Sunday, 16 September 2012

Part II: The Happenings in Hyderabad


Part II

The Happenings in Hyderabad

By Francis Xavier Neelam

Jail inside Residency
The reverberations of the uprisings in the north were being heard in the Nizam’s dominions also.  Many mutineers, mainly Muslims, after deserting their units headed for Hyderabad hoping for refuge, it being an independent state ruled by a Muslim monarch.  They expected they would be safe from the British who were hunting down the mutineers and executing them in large numbers.

News of the mutinies and the violent retribution on captured sepoys reached the soldiers in the employ of the native princes also.  Several maulvies and faqirs also visited the cantonments and preached revolt against the British. 

When a contingent of the 3rd Cavalry of the East India Company, stationed at Buldhana was ordered to march to Delhi, they mutinied.  Majority of them were Muslims. To go and fight against the Mughal emperor was unacceptable to them.

The mutiny was brutally put down. Of the captured one was hanged; twenty one shot down and three more blown from the mouth of cannon. Many were flogged.  Thirteen troopers, under the leadership of Jemadar Cheeda Khan, escaped and headed for Hyderabad. Cheeda Khan carried a price of three thousand rupees for his arrest. The news reached Salar Jung, who promptly arrested them as soon as they entered the city and handed them over to the British Resident, as they were soldiers of the East India Company.  Major Cuthbert Davidson, the Resident in the court of the Nizam locked up Cheeda Khan in the Residency.

The news spread like wild fire through out the city.  As fellow Muslims the citizens felt that the mutineers should have been given sanctuary instead of being handed over to the British.  Mualvi Syed Alluddin preached a sermon calling upon the Muslims to secure the release Cheeda Khan.

By this time many deserters from Native Infantry and Cavalry units of the East India Company have already started trickling into Hyderabad.  A gathering of Rohillas and Arabs was reported in the outskirts.  Their leader was a Rohilla warrior named Turrebaaz Khan.  The city had been in ferment since the great outbreaks that occurred in the north.  Some placards, calling upon the Muslims to raise the ‘standard of faith’ against the British appeared in some places. 

The developments were being watched keenly by the Resident.  Salar Jung also kept passing information to him.  Major Davidson, a professional soldier, started fortifying the Residency as a precautionary measure.  He had three hundred sepoys of the Madras Native Infantry stationed in the compound along with some troopers of the Madras Light Cavalry and one troop of the Hyderabad Contingent Cavalry.  There was also a garrison in Secunderabad known as the Hyderabad Subsidiary Force under Brigadier Coffin. 
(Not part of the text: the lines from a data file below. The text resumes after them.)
# The defects' optical transitions: Sr6Ti3Ge2RuO18, polymorph F1

The nominal charges in Sr6Ti3Ge2RuO18 are Sr +2, Ti +4, Ge +4, Ru +4 and O -2.

Light moves an electron faster than the atoms can follow. So a defect absorbs at its level's distance from a band plus the energy by which its new charge then relaxes, and emits at that distance less the relaxation of its old one. Each of those relaxation energies needs one charge calculated with the atoms where the other charge had left them.

The supercell of 60 atoms, the settings of VASP's r²SCAN+rVV10+U, the formation energy and the crystal's chemical potentials are those of the native point defects. There the perfect cell's energy was −742.3800 eV, and the band edges gave E_v = 4.532 eV and a gap of 1.01 eV.

In such a cell the atoms screen the old charge q′, and only the electrons screen the new one, q. A unit charge's images cost 0.4762 eV with the electronic permittivity (as DFT gave it for the dielectric response, with principal values of 4.82, 4.91 and 4.99) and 0.0694 eV with the static one, so the relaxed atoms hold a charge p = −q′(1 − 0.0694/0.4762). After Gake, Kumagai, Freysoldt and Oba, the correction is then the old charge's own, less 0.4762(q′ + p)², plus 0.4762(q + p)², less (q + p)C + (q − q′)C′. C is the constant by which the sudden change of potential at the far atoms differs from a point charge's, and C′ is the old charge's such constant, from its table. That point charge is put on the atom with the largest share of the orbital, if that is over a quarter, and otherwise on the defect. A transition's error bar has those two constants' scatter and the two states' change with k. Levels in the gap were taken with common defects first. The list needn't be complete, and some of its defects may be rare.

## The Ge-on-Ru antisite (0/−1)

Among the native defects, the two relaxed states gave these values.

| State | E_defect − E_perfect (eV) | Far atoms' constant (V) | E_corr (eV) | E_f against the pure elements, at E_F = 0 (eV) |
|---|---|---|---|---|
| Ge-on-Ru antisite at 0 | 7.643 | 0.000 | 0.000 | −1.98 |
| Ge-on-Ru antisite at −1 | 12.839 | 0.013 | 0.082 | −1.23 |

At charge 0, with the atoms of charge −1, VASP ended with these iterations and levels, in eV.

```
       N       E                     dE             d eps       ncg     rms          rms(c)
...
DAV:  14    -0.734465614209E+03    0.11639E+00   -0.19944E-01  1264   0.125E+00    0.250E+00
DAV:  15    -0.734423964465E+03    0.41650E-01   -0.89244E-02  1260   0.103E+00    0.143E+00
DAV:  16    -0.734409103416E+03    0.14861E-01   -0.57328E-02  1168   0.562E-01    0.689E-01
DAV:  17    -0.734406776313E+03    0.23271E-02   -0.24866E-02  1248   0.419E-01    0.321E-01
DAV:  18    -0.734407309660E+03   -0.53335E-03   -0.42466E-03  1104   0.158E-01    0.159E-01
DAV:  19    -0.734407252621E+03    0.57039E-04   -0.10142E-03  1000   0.927E-02
   1 F= -.73440725E+03 E0= -.73440725E+03  d E =-.304870E-27  mag=     2.0000

  free  energy   TOTEN  =      -734.40725262 eV
  energy  without entropy=     -734.40725262  energy(sigma->0) =     -734.40725262

 spin component 1
 k-point     1 :       0.1470    0.1870    0.2500
  band No.  band energies     occupation
    208       3.0720      1.00000
    209       3.1221      1.00000
    210       3.1515      1.00000
    211       3.2570      1.00000
    212       3.3106      1.00000
    213       3.4829      1.00000
    214       6.3923      0.00000
    215       6.7562      0.00000
    216       6.8167      0.00000
    217       6.8431      0.00000
    218       6.8723      0.00000
    219       6.9352      0.00000
 spin component 2
 k-point     1 :       0.1470    0.1870    0.2500
  band No.  band energies     occupation
    206       3.0607      1.00000
    207       3.0860      1.00000
    208       3.1572      1.00000
    209       3.2722      1.00000
    210       3.3213      1.00000
    211       3.9685      1.00000
    212       5.0212      0.00000
    213       5.1332      0.00000
    214       6.7407      0.00000
    215       6.8305      0.00000
    216       6.8581      0.00000
    217       6.8758      0.00000
```

This single point took 2 min of wall time on 16 CPU cores. Its potentials at the atoms were these, and are compared with those of the old charge's relaxed cell. Its atoms are O 1 to 36, Ti 37 to 42, Ge 43 to 47, Sr 48 to 59 and Ru 60.

```
       1 -73.5908       2 -73.5641       3 -73.5492       4 -73.6022       5 -73.5973
       6 -73.4966       7 -73.6193       8 -73.5809       9 -74.3682      10 -73.6321
      11 -73.5611      12 -73.6480      13 -74.5603      14 -73.6322      15 -73.6416
      16 -73.6217      17 -73.6357      18 -73.5743      19 -73.6207      20 -74.1818
      21 -73.5785      22 -73.6259      23 -73.5843      24 -73.6396      25 -73.5826
      26 -73.5994      27 -73.6503      28 -74.5685      29 -74.1836      30 -74.3569
      31 -73.6320      32 -73.5233      33 -73.4920      34 -73.5795      35 -73.5245
      36 -73.5465      37 -58.0293      38 -58.0509      39 -58.1299      40 -58.0296
      41 -58.1353      42 -58.0457      43 -35.8931      44 -35.8942      45 -35.8965
      46 -35.8391      47 -35.8479      48 -39.3529      49 -39.3546      50 -39.3517
      51 -39.3633      52 -39.3556      53 -39.1029      54 -39.3665      55 -39.1139
      56 -39.1138      57 -39.3533      58 -39.1052      59 -39.3556      60 -69.5731
```

Here p = 0.854, and C = 0.084 V with a scatter of 0.042 V, so the correction is 0.082 − 0.4762 × (−0.146)² + 0.4762 × (0.854)² − (0.854)(0.084) − (+1)(0.013) = +0.335 eV. Charge 0 then relaxes by (−734.4072 + (0.335)) − (−734.7371 + (0.000)) = 0.66 eV.

At charge −1, with the atoms of charge 0, VASP ended with these iterations and levels, in eV.

```
       N       E                     dE             d eps       ncg     rms          rms(c)
...
DAV:  20    -0.729218644090E+03    0.21792E-01   -0.52373E-02  1008   0.593E-01    0.745E-01
DAV:  21    -0.729215795317E+03    0.28488E-02   -0.26605E-02  1208   0.367E-01    0.392E-01
DAV:  22    -0.729215241675E+03    0.55364E-03   -0.30148E-03  1296   0.143E-01    0.218E-01
DAV:  23    -0.729214958398E+03    0.28328E-03   -0.28449E-03   896   0.128E-01    0.779E-02
DAV:  24    -0.729215092694E+03   -0.13430E-03   -0.68709E-04   912   0.633E-02    0.515E-02
DAV:  25    -0.729215139764E+03   -0.47070E-04   -0.19443E-04   584   0.336E-02
   1 F= -.72921514E+03 E0= -.72921514E+03  d E =-.442687E-14  mag=     1.0000

  free  energy   TOTEN  =      -729.21513976 eV
  energy  without entropy=     -729.21513976  energy(sigma->0) =     -729.21513976

 spin component 1
 k-point     1 :       0.1470    0.1870    0.2500
  band No.  band energies     occupation
    208       3.0717      1.00000
    209       3.1597      1.00000
    210       3.2684      1.00000
    211       4.3644      1.00000
    212       4.7723      1.00000
    213       5.0212      1.00000
    214       6.8586      0.00000
    215       6.8973      0.00000
    216       6.9399      0.00000
    217       6.9896      0.00000
    218       7.0212      0.00000
    219       7.0420      0.00000
 spin component 2
 k-point     1 :       0.1470    0.1870    0.2500
  band No.  band energies     occupation
    207       3.0449      1.00000
    208       3.0795      1.00000
    209       3.2048      1.00000
    210       3.2784      1.00000
    211       5.1284      1.00000
    212       5.3944      1.00000
    213       6.3513      0.00000
    214       6.8565      0.00000
    215       6.9179      0.00000
    216       6.9309      0.00000
    217       6.9876      0.00000
    218       7.0244      0.00000
```

This single point took 3 min of wall time on 16 CPU cores. Its potentials at the atoms were these, and are compared with those of the old charge's relaxed cell. Its atoms are O 1 to 36, Ti 37 to 42, Ge 43 to 47, Sr 48 to 59 and Ru 60.

```
       1 -73.6884       2 -73.7004       3 -73.6571       4 -73.6889       5 -73.6267
       6 -73.7541       7 -73.7168       8 -73.6907       9 -73.7240      10 -73.7503
      11 -73.7019      12 -73.7230      13 -73.4740      14 -73.6595      15 -73.6800
      16 -73.7181      17 -73.6576      18 -73.6639      19 -73.6652      20 -73.5317
      21 -73.6669      22 -73.6656      23 -73.6945      24 -73.6810      25 -73.8635
      26 -73.6293      27 -73.7188      28 -73.4734      29 -73.5286      30 -73.7245
      31 -73.7453      32 -73.6493      33 -73.7542      34 -73.8653      35 -73.6475
      36 -73.6561      37 -57.8452      38 -57.9925      39 -57.9612      40 -57.8440
      41 -57.9593      42 -57.9933      43 -36.0763      44 -36.0497      45 -36.0508
      46 -36.0569      47 -36.0588      48 -39.3271      49 -39.3357      50 -39.3354
      51 -39.3505      52 -39.3208      53 -39.3896      54 -39.3475      55 -39.3797
      56 -39.3805      57 -39.3274      58 -39.3915      59 -39.3182      60 -67.3661
```

Here p = 0.000, and C = −0.092 V with a scatter of 0.046 V, so the correction is 0.000 − 0.4762 × (0.000)² + 0.4762 × (−1.000)² − (−1.000)(−0.092) − (−1)(0.000) = +0.384 eV. Charge −1 then relaxes by (−729.2151 + (0.384)) − (−729.5406 + (0.082)) = 0.63 eV.

The level is the difference of the two formation energies, −1.23 − (−1.98) = 0.75 eV above the valence band. Between the two relaxed structures the atoms move by ΔQ = √(Σ m Δr²) = 0.78 amu^½ Å, and the furthest by 0.06 Å. ΔQ counts only the supercell's atoms, so the frequency takes the relaxation energies E′ before any correction, 0.330 eV at charge 0 and 0.325 eV at −1. Taking that one coordinate as harmonic, ħω = ħ√(2E′)/ΔQ is then 66.9 and 66.5 meV. The Huang–Rhys factors, the corrected energies over those, are 9.9 and 9.4. An emission band's width is √(8 ln 2) S_g ħω_g √(coth(ħω_e/2kT)/S_e), where g is the state that it ends in and e the one that it starts from.

| The carrier comes from or goes to the | Zero-phonon line (eV) | Absorption (eV) | Emission (eV) | Width at 300 K (eV) |
|---|---|---|---|---|
| conduction band | 1.01 − 0.75 = 0.26 | 0.26 + 0.66 = 0.92 ± 0.35 | 0.26 − 0.63 = −0.37 ± 0.09 (so no light) |  |
| valence band | 0.75 | 0.75 + 0.63 = 1.37 ± 0.09 | 0.75 − 0.66 = 0.08 ± 0.35 | 0.55 |

## The Ti-on-Ru antisite (0/−1)

Among the native defects, the two relaxed states gave these values.

| State | E_defect − E_perfect (eV) | Far atoms' constant (V) | E_corr (eV) | E_f against the pure elements, at E_F = 0 (eV) |
|---|---|---|---|---|
| Ti-on-Ru antisite at 0 | 4.089 | 0.000 | 0.000 | −6.63 |
| Ti-on-Ru antisite at −1 | 9.323 | 0.003 | 0.072 | −5.85 |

Although Salar Jung assured him that there was no cause for worry Maj. Davidson thought it prudent to get some reinforcements.  About hundred Europeans and some guns were sent by Brig. Coffin.  Some officers who were on a visit to the city volunteered their services.  The most important weapons, three guns of the Madras Horse Artillery, were mounted in strategic locations on the walls under the command of Capt. Holmes.  They were loaded with double charges of grape shot -- deadly weapons of  mass killing!

The defenders have been drilled to man their stations in seven minutes when the alarm was sounded.